My first stop in Bacolod on the way to supervise a full-length feature on Negros in 2018 was at the Negros Showroom. It’s where one can get a sampling of what the province offers—food products, houseware, furniture and fashion.
It is run by the Association of Negros Producers (ANP), which started with women banding together to get Negros back on its feet after the devastating fall of sugar prices in the 1980s. They teased that women talk less and act more.
One of the practical things some ANP members did was use fallen leaves and twigs to turn into decorative products and housewares.
There was also an effort to promote the excellent food products in the province.
The first Negros Trade Fair opened in 1985 in Metro Manila. Now on its 34th year, the event has drawn so many exhibitors that booths have to make do in a smaller place because the venue, Glorietta 2, is undergoing renovation.
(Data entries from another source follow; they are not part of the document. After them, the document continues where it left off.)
DFT results

Q: What does DFT (r2SCAN) give for BaCuSn (P-6m2)?
A: The formation energy is -0.4 eV per atom.

Task: estimate the hybrid DFT (HSE06) result for L12 PbPt3 (Pm-3m).
Answer: formation energy -0.3 eV per atom

Task: estimate the r2SCAN+rVV10 result for Zr2TaNbO8F2 (P2) (remark: doubtful: it includes the strain energy of another functional's geometry).
Answer: formation energy -3.4 eV per atom

Q: What does DFT (r2SCAN) give for MAX-phase V2CGa?
A: The formation energy is -0.6 eV per atom.

Task: estimate the MACE-MPA-0 (machine-learned potential) result for monoclinic InCaO2I (C2/m).
Answer: formation energy -2.0 eV per atom

Q: What does r2SCAN+D3(BJ)-ATM give for tetragonal Al2CaSe4 (I422)?
A: The formation energy is -1.4 eV per atom.

Task: estimate the DFT-PBEsol result for orthorhombic GaTa (Cmcm).
Answer: formation energy -0.2 eV per atom

Task: estimate the DFT-PBEsol result for NbPd6Sn (P4/mmm).
Answer: formation energy -0.5 eV per atom

Task: estimate the DFT (r2SCAN) result for orthorhombic ordered RbKSe0.5S0.5 (Pmn2_1).
Answer: formation energy -1.3 eV per atom

Q: What does hybrid DFT (HSE06) give for tetragonal Al5AgTa2 (P4/mmm)?
A: The formation energy is -0.1 eV per atom.

Task: estimate the MACE-MPA-0 (machine-learned potential) result for rhombohedral Ni2RuGe4 (R-3m).
Answer: formation energy -0.2 eV per atom

Q: What does DFT (r2SCAN) give for hexagonal PdCaAs (P-6m2)?
A: The formation energy is -1.1 eV per atom.

Task: estimate the DFT-PBEsol result for Cs4Ag2PAs (Amm2).
Answer: formation energy -0.4 eV per atom

Task: estimate the DFT (r2SCAN) result for monoclinic NbScO4 (C2/c).
Answer: formation energy -3.3 eV per atom

Task: estimate the r2SCAN+SOC result for orthorhombic MoZrTi2C4 (Pmmm) (remark: doubtful: it includes the strain energy of another functional's geometry).
Answer: formation energy -0.8 eV per atom

Task: estimate the MACE-MPA-0 (machine-learned potential) result for hexagonal NbTi2Si3 (P-6m2).
Answer: formation energy -0.4 eV per atom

crystal	space group	system	method	remark	ΔE<sub>f</sub> [eV atom⁻¹]
K3Na2AgTe3	Amm2	-	SevenNet-l3i5 (machine-learned potential)	-	-0.87
trigonal Ti<sub>2</sub>TaW<sub>3</sub>	P3m1	-	HSE06	doubtful: it includes the strain energy of another functional's geometry	-0.03
RbCuS	I4/mmm	started as I-4m2	MS-PBEl	-	-0.71
HfZr3Ta4N4	I4mm	-	GGA-PBEsol	-	-1.24
Zr4N4At3Br	Fmm2	-	vdW-DF2	-	-1.59
KGaO2	P-3m1	-	GGA-PBEsol	-	-1.75
tetragonal MgYSc<sub>2</sub>O	P4/mmm	-	GGA-PBEsol	-	-1.27
rhombohedral Pb<sub>3</sub>MgSe<sub>2</sub>Te<sub>2</sub>	R3m	-	optB88-vdW	-	-0.66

DFT (r2SCAN) gives Sn15Zn16AgAs24N8 (P1) a volume of 21.6 Å³/atom.

DFT (PBEsol) gives orthorhombic magnesium germanium nitride a bulk modulus of 154 GPa.

GW (G0W0 from r2SCAN) predicts that VBa2N3 (Cmce) (start: r²SCAN) has a calculated band gap of 2.58 eV.

DFT (r2SCAN) predicts that Na2SiOS2 (Cmc2_1) has a flatness of the equilibrium shape of 1.616, a share of the equilibrium shape on its main form of face of 38 %, a mean surface energy of the equilibrium shape of 0.31 J/m² and a formation energy of a 5 nm particle of -1.624 eV per atom.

Computed values

1. 4H-silicon carbide (P63mc, #186), chromium dopant on a silicon site, 4H polytype, charge +1, spin 1/2, on the hexagonal site of Si, about C1 symmetry, nucleus: C with 1 Cr at 1.89 Å and 3 Si at 1.91 Å, 1.89 Å from the atom with the most spin: HSE06 isotropic ¹³C hyperfine coupling constant -29.0 MHz, ¹³C anisotropic hyperfine parameter b (A∥ = a + 2b) 3.46 MHz, integrated spin magnetization in the atom's Voronoi volume -0.055 electrons, s-orbital spin population in the atom's PAW sphere -0.005 electrons, p-orbital spin population in the atom's PAW sphere -0.041 electrons
2. C (Fd-3m), B on C's site next to a vacancy of C, charge 0, spin 1/2, about Cs symmetry, nucleus: C with 4 C at 1.51 to 1.56 Å, 1.51 Å from the atom with the most spin, mean of 2 alike: PBEsol on HSE06 geometries (remark: may be spin-contaminated) isotropic ¹³C hyperfine coupling constant -10.0 MHz, ¹³C anisotropic hyperfine parameter b (A∥ = a + 2b) 1.02 MHz, integrated spin magnetization in the atom's Voronoi volume 0.002 electrons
Calculated properties

r²SCAN + spin-orbit coupling run on chalcopyrite AlCuSe₂ finished: undoped conductivity over relaxation time (900 K) = 0.00066 ×10¹⁸ per Ω m s
r2SCAN run on InSbSe [Cm, monoclinic] (remark: signs depend on the cell's orientation) finished: second-harmonic coefficient (d33) = 26.6 pm/V, second-harmonic coefficient (d31) = 19.4 pm/V, second-harmonic coefficient (d32) = -17.2 pm/V, second-harmonic coefficient (d13) = 13.4 pm/V, second-harmonic coefficient (d12) = -0.86 pm/V, second-harmonic coefficient (d11) = 0.79 pm/V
Calculated properties

1. TaVCSe2 [P3m1], under biaxial strain of +1.5% in the (11-20) plane, other dimensions fixed: HSE06+D3(BJ) calculated bandgap 0.00 eV
2. TiPd2Zn3 [P4mm]: PBEsol formation enthalpy -0.42 eV/atom
3. AgIr2ScB2 [Cmmm]: PBEsol elastic-constant Debye temperature TD 390.8 K
4. W2VNb [Cmmm]: r2SCAN volume per atom 15.7 Å3/atom
5. SnPtS4 [P2/m]: LAK (remark: doubtful: it includes the strain energy of another functional's geometry) formation enthalpy -0.26 eV/atom
6. AuCoS2 [R-3m]: PET-OMat-S+D3(BJ) (machine-learned potential) formation enthalpy -0.46 eV/atom
7. CdGa2O4 [P-42m]: B3LYP lowest zone-center optical phonon frequency (negative if imaginary) 93.12 1/cm
8. GaInO3 [Cmc21], uniaxial ε_[100] = +1.5%, ε⊥ = 0: rVV10 E_strain 2.079 meV/atom, longitudinal stress in uniaxial tension (+) or compression (−) 3.390 GPa
9. ZrHfCN [Pmm2]: r2SCAN lattice parameter a 3.230 Å, unit-cell edge length b 5.461 Å, c 5.575 Å, theoretical density 9.988 g/cm³, mean distance to the closest neighbouring atom 2.296 Å
10. Be2Pb2SSe3 [P3m1]: r2SCAN formation enthalpy -0.61 eV/atom
11. Cd2Ca2Sr2As2SbP [Cm]: SevenNet-0+D3(BJ) (machine-learned potential) polycrystalline transverse sound velocity 2.004 km/s, elastic-constant Debye temperature TD 224.1 K
12. Al2GaZr [I4/mmm]: PET-OMat-S (machine-learned potential) formation enthalpy -0.49 eV/atom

Simulation summary

crystal & symmetry & functional & enthalpy of formation [eV atom⁻¹] \\
\hline
InPd$_{5}$AgSb & I4mm, no. 107 & MS-PBEl & -0.3 \\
First-principles data

Task: estimate the r2SCAN result for defect complex V_O + 2 F near the heterointerface of an amorphous Al2O3 film on amorphous InGaZnO4 (d_int = 1.4 Å (in a-Al2O3, from interface #2)) (remark: one site in one model; shallow levels aren't counted).
Answer: stable charge across the gap of amorphous InGaZnO4 0.00 e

Calculated properties

- SrZrO3 [C2/m]: HSE06+BSE binding energy E_b of the lowest-energy direct exciton 0.675 eV, real part of the complex refractive index at 589 nm with excitonic effects 2.011
- Ti4C3N [P4/mmm]: r2SCAN meta-GGA mean density of states in a window of roughly ±0.2 eV centred on E_F 0.226 states/eV per atom
- BaLi2HfSe3S [Cm]: DD-RSH-CAM calculated lowest direct band-gap energy E_dir 4.005 eV
- Mn2CoZn [P4mm], +0.75% biaxial strain in the (100) plane: rev-vdW-DF2 net magnetization 1.64 Bohr magnetons per atom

Calculated properties

| Compound | Symmetry | Case | Method | Remark | Result |
|---|---|---|---|---|---|
| ZB indium monophosphide | - | defect pair of a substitutional Cd impurity at the In site and a substitutional Mg impurity at the In site | HSE06 | the host may rearrange around Cd_In–Mg_In(0); shallow levels aren't counted | highest stable charge 0 e |
| hafnon (hafnium(IV) silicate) | - | defect pair of a substitutional P impurity at the Si site and a H interstitial defect | HSE06 | - | binding energy (positive if they attract) (P_Si(+1) + H_i(+1) → P_Si–H_i(+2)) -0.37 eV; binding energy (positive if they attract) (P_Si(+1) + H_i(-1) → P_Si–H_i(0)) 0.65 eV; binding energy (positive if they attract) (P_Si(-1) + H_i(-1) → P_Si–H_i(-2)) 0.10 eV |
| wurtzite zinc monoxide | P6₃mc, #186 | substitutional S impurity at the O site | PBE0 | the host may rearrange around S_O(+2) | metastable transition level above valence band (+2/+1) 0.58 eV |
| CaRe₃(OH)₃S₄·3H₂O | P3̄, #147 | - | r2SCAN+rVV10 | - | layer ionisation energy 4.77 eV; layer electron affinity 1.86 eV; layer thickness between outermost nuclei 9.26 Å; layer strain when freed 2.8 %; layer spacing in the crystal 9.29 Å; shortest contact between layers 1.72 Å |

The lunch crowd knew what Negros fare is all about. There were long lines but, luckily, the queue to Aida’s Inasal nga Manok, moved quickly. The chicken was good, as always, though stingy on the achuete oil.
On my first time at the fair, I wrote about the heavenly aroma of the piaya that led me to the place. It still is a major attraction and we were told to give our orders in advance and come back, though the exact date was uncertain.
Consoling oneself was easy. There were favorites from Virgie’s (caramel tarts, mango tarts, camias pinwheels); biscuits and sweets from El Ideal and Sugarlandia.
The creativity of houseware, decor and fashion products was apparent, but what’s admirable is how the makers can transform ordinary, or even waste materials, into artful things to be admired and to use.
Ina Gaston of Hacienda Crafts has taken twigs again and made round trays.
The bamboo trays I bought years ago are still being done by M’Con Pieces and Crafts.
Vallehermoso has combined colorful, woven fibers and beads to be useful as a bowl or playful as a hat.
Charitable groups like NVC have made crafts part of their livelihood project. A beautiful pair of earrings, fashioned from Nespresso capsules, the pamphlet said, provides two complementary meals for deprived communities throughout the country.
Every year, the bags are hard to resist because everywhere you take them, they become conversation pieces.
The creativity is still at the Negros Trade Fair but this year, the emphasis is on the land and its many features and the people today.
The image of Negrenses has indeed changed—from the wealthy sugar barons (and their ladies) to hardworking, artistic people. But the gentle, lilting Ilonggo language is always a delight to hear.